Simca used the 1000 as the basis for a coupe designed by Bertone that strangely rivalled the Abarth version. In 1967, they launched the 1100 hatchback saloon that became another best-seller competing directly with models from Renault and Citroen. They even built wagons and panel vans based on this model. For my first paid job, I drove a panel van version that like the 850 ended in some body re-arrangement, spookily on the same road but only a few miles further on from the first incident. This time I opened the side panel using a hinge on the back of a dump truck as a can opener. Boy was I popular at work!
Next in the Simca line up during the mid 1970s came the 1307, a Ford Cortina sized saloon with a 1 litre motor and also the Simca Horizon, a replacement for the 1100. Chrysler were now struggling to try and keep Simca and the Rootes Group in the UK working together and were posting losses (what’s new with Chrysler). To keep things going all brands were dropped firstly in favour of the Chrysler badge and then finally as they keeled over, as Talbot.

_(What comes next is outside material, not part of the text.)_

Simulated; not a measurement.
{"formula": "C4H5CoN9", "space_group": "P2_1/c", "property": "relaxed structure and formation energy", "method": {"name": "r²SCAN+rVV10", "program": "dft", "known_error": "On molecular and organic crystals with hydrogen in our tests, none with a Hubbard U, it put 14 formation energies 0.1 eV per atom below their measured enthalpies, and made volumes 5% too small, on average. Its competing phases and elements may have used any of our builds. Put on one zero, their energies agreed within 0.13 meV per atom in nine of ten, but about one magnetic run in fifty ended in another state."}, "notes": ["The hull is built from a list of measured and predicted phases of these elements, in the same method. Most of those were relaxed by a learned potential and then loosely by DFT, which in a few left the potential's cell as it was.", "In our tests the cohesive energies of 22 transition metals missed by 0.4 eV per atom on average, and a compound carries its elements' errors in proportion.", "The formation energy leaves out zero-point energy, which matters with so much hydrogen, and in our tests those of compounds rich in N–H bonds lay 0.06 to 0.19 eV per atom below their measured enthalpies.", "An organic compound can lie far above the hull and still keep, since its bonds change only over high barriers.", "The groups are judged by their atoms' distances, and leave out bonds to metals.", "A label such as C1 counts that element's sites, in the structure's order.", "The formation energy is relative to ferromagnetic fcc Co (lower in r²SCAN+rVV10 than its usual form), graphite, N₂ molecules and H₂ molecules.", "Our list of phases has no other structure of this formula, so none was compared.", "r²SCAN makes azides too stable beside N₂. In our tests without dispersion, 11 metal azides all came out below their measured formation enthalpies (Gray and Waddington, 1956, Proc. R. Soc. Lond. A 235, 106), by 0.5 to 1.1 eV for each N₃ group. So an azide can seem stable though the real one would release energy by giving off N₂.", "Its gap is called direct or indirect in the zone of the magnetic cell, which is twice as large as the crystal's primitive cell and folds its bands.", "Without a U, the gap in r²SCAN+rVV10 of a compound with moments on an open d shell can be several times too narrow.", "r²SCAN+rVV10 can choose the wrong magnetic order, or give one to a crystal that really has none."], "caution": "Some of these results are doubtful; see the notes after them.", "structure": {"cell": {"a": 7.238, "b": 14.03, "c": 9.949, "beta": 129.41}, "sites": [["Co", "4e", 0.1478, 0.0742, 0.4809], ["C", "4e", 0.0335, 0.7406, 0.4672], ["C", "4e", 0.0368, 0.6679, 0.3693], ["C", "4e", 0.2442, 0.247, 0.8778], ["C", "4e", 0.2485, 0.1779, 0.7825], ["N", "4e", 0.1028, 0.1758, 0.3051], ["N", "4e", 0.1083, 0.1846, 0.6079], ["N", "4e", 0.1778, 0.5913, 0.4496], ["N", "4e", 0.2035, 0.5313, 0.1617], ["N", "4e", 0.199, 0.5388, 0.8665], ["N", "4e", 0.3416, 0.5667, 0.8567], ["N", "4e", 0.3722, 0.5825, 0.2184], ["N", "4e", 0.4618, 0.1282, 0.2265], ["N", "4e", 0.478, 0.5991, 0.8409], ["H", "4e", 0.1472, 0.734, 0.6075], ["H", "4e", 0.1595, 0.5358, 0.3773], ["H", "4e", 0.2783, 0.5846, 0.5805], ["H", "4e", 0.3566, 0.2412, 1.0178], ["H", "4e", 0.3623, 0.1162, 0.8435]], "relaxed_in": "r²SCAN+rVV10", "before_relaxation": {"source": "a measured one from the Crystallography Open Database", "space_group": "P2_1/c", "cell": {"a": 7.375, "b": 14.095, "c": 10.18, "beta": 128.95}, "sites": [["Co", "4e", 0.1544, 0.0738, 0.4845], ["C", "4e", 0.0192, 0.7383, 0.4582], ["C", "4e", 0.0217, 0.6663, 0.3618], ["C", "4e", 0.2524, 0.2485, 0.8766], ["C", "4e", 0.2558, 0.1805, 0.7829], ["N", "4e", 0.1141, 0.174, 0.3073], ["N", "4e", 0.1188, 0.1869, 0.6126], ["N", "4e", 0.1608, 0.5895, 0.4416], ["N", "4e", 0.1951, 0.5317, 0.1565], ["N", "4e", 0.2036, 0.5402, 0.8662], ["N", "4e", 0.3429, 0.567, 0.8562], ["N", "4e", 0.3651, 0.5802, 0.2248], ["N", "4e", 0.4702, 0.1251, 0.212], ["N", "4e", 0.4774, 0.5974, 0.8401], ["H", "4e", 0.1181, 0.7326, 0.5752], ["H", "4e", 0.1625, 0.5453, 0.3841], ["H", "4e", 0.2472, 0.5849, 0.5497], ["H", "4e", 0.3495, 0.2412, 0.9933], ["H", "4e", 0.3544, 0.1285, 0.8372]]}}, "values": {"formation_energy_eV_per_atom": 0.129, "energy_above_hull_meV_per_atom": 290, "cohesive_energy_eV_per_atom": 4.64, "band_gap_eV": 1.46, "gap_is_direct": true, "least_direct_gap_eV": 1.46, "density_g_per_cm3": 2.03, "volume_Å3_per_atom": 10.27, "magnetic_order": "antiferromagnetic", "kind_of_order_is_decided_in_this_method": true, "net_moment_μB_per_formula_unit": 0.0, "covalent_groups_of_non_metals_per_formula_unit": {"C4H5N3": 1, "N3": 2}, "dimensions_of_bonding": 3, "is_polar": false, "nearest_neighbours_Å": {"N–H": 1.01, "C–H": 1.08, "N–N": 1.15, "C–N": 1.32, "Co–N": 2.06}, "neighbours": {"Co": "6 N at 2.06 to 2.16 Å [CoN₆ octahedron, angles 82 to 99°; 2 more N at 2.86 to 2.94 Å]", "C1, C3 and C4": "1 H at 1.08 Å, 1 N at 1.32 to 1.35 Å and 1 C at 1.37 to 1.42 Å (N–C–C 121 to 123°)", "C2": "2 N at 1.34 and 1.35 Å and 1 C at 1.42 Å", "N1 and N2": "2 C at 1.32 to 1.35 Å (117 to 118° apart) and 1 Co at 2.11 to 2.13 Å", "N3": "2 H at 1.01 and 1.02 Å (120° apart) and 1 C at 1.34 Å", "N4": "1 N at 1.20 Å and 2 Co at 2.06 and 2.16 Å", "N5 and N9": "1 N at 1.16 to 1.18 Å and 1 Co at 2.12 Å (N–N–Co 124 to 140°)", "N6 and N7": "2 N at 1.15 to 1.20 Å (176 to 177° apart)", "N8": "1 N at 1.15 Å", "H1, H4 and H5": "1 C at 1.08 Å", "H2": "1 N at 1.01 Å, facing 1 N at 2.36 Å (N–H···N 129°)", "H3": "1 N at 1.02 Å, facing 1 N at 2.02 Å (N–H···N 169°)"}, "shortest_distances_of_other_pairs_Å": {"Co–Co": 3.18}, "lowest_mixture_of_other_formulas": [{"formula": "C3H6N6", "space_group": "P2_1/c", "share_of_atoms": 0.658, "formation_energy_eV_per_atom": -0.23}, {"formula": "N2", "space_group": "P4_2/mnm", "share_of_atoms": 0.21, "formation_energy_eV_per_atom": -0.047, "structure_is_from": "the Materials Project"}, {"formula": "C", "share_of_atoms": 0.079}, {"formula": "Co", "share_of_atoms": 0.053}], "energy_above_that_mixture_meV_per_atom": 290}, "measured": ["Measured at an unlisted temperature: a = 7.375 Å, b = 14.095 Å, c = 10.180 Å and β = 128.95° (Inorganic Chemistry, 2011; COD 4325829). The relaxed volume is 5.2% smaller. In the measured cell, the relaxed fractional coordinates put every atom but H within 0.20 Å of its measured place, and every H within 0.26 Å. A measured place of H is often rough, above all where it was found with X-rays, which hardly see H and put it too near the atom that it is bonded to.", "Measured: volume 10.83 Å³/atom (293 K, diffraction)."], "notes_on_the_results": {"notes": ["DFT reaches this structure both by itself and after a learned potential has taken the relaxation's first steps. No distortion of lower symmetry was looked for, except any that an order of spins or orbitals brings, so the crystal may be unstable against one.", "Its volume ends 5% smaller than in the measured structure from which it began.", "Through its 6 N, Co shares an edge with 1 Co. That count leaves out C."]}, "run_times": {"relaxation_and_ground_state": ["The learned potential PET-OMat, first guess at the structure, which DFT may not use (76 atoms): 41 s on 4 vCPUs (AMD EPYC).", "r²SCAN+rVV10 single point, 19 runs: from 9 s (76 atoms, 8 k-points, light settings) to 2.2 min (152 atoms, 36 k-points, spin-polarised) on 16 vCPUs, summing to 13 min.", "r²SCAN+rVV10 relaxation, 4 runs (spin-polarised): from 47 s (76 atoms, 24 k-points, 2 steps) to 3.1 min (152 atoms, 8 k-points, 11 steps) on 16 vCPUs (AMD EPYC), summing to 7.0 min.", "r²SCAN+rVV10 single point with band energies, 2 runs (152 atoms, 36 k-points, spin-polarised): 2.4 min (bands at 10 k-points) and 3.9 min (bands at 40 k-points) on 16 vCPUs (AMD EPYC).", "Together these used 7.0 vCPU-hours."]}}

Peugeot acquired the dung heap that was Chrysler Europe in 1977, preferring to resurrect the Talbot name with the Simca brand finally dying in 1981. During the final years, the cars used badges from Simca, Talbot, Chrysler, Dodge and Plymouth and the final Simca design became the Peugeot 309. Sadly the models also suffered by being renamed several times, for example, the 1307 became the Chrysler Alpine and then the Talbot Solara.
There are quite a few similarities with Chrysler today and from the 1960s and 1970s. They bought the stake in Simca from FIAT to get into the European market and gain access to smaller cars, today FIAT has merged with Chrysler and again the American side gets access to better smaller cars whilst FIAT gets access to a bigger market. In the late 1970s and then the 1990s it was other European manufacturers raising Chrysler from the dead, firstly Peugeot and then Daimler.
In the 1970s, Simca was a major player in France and is the only one of the four main French manufacturers not to survive.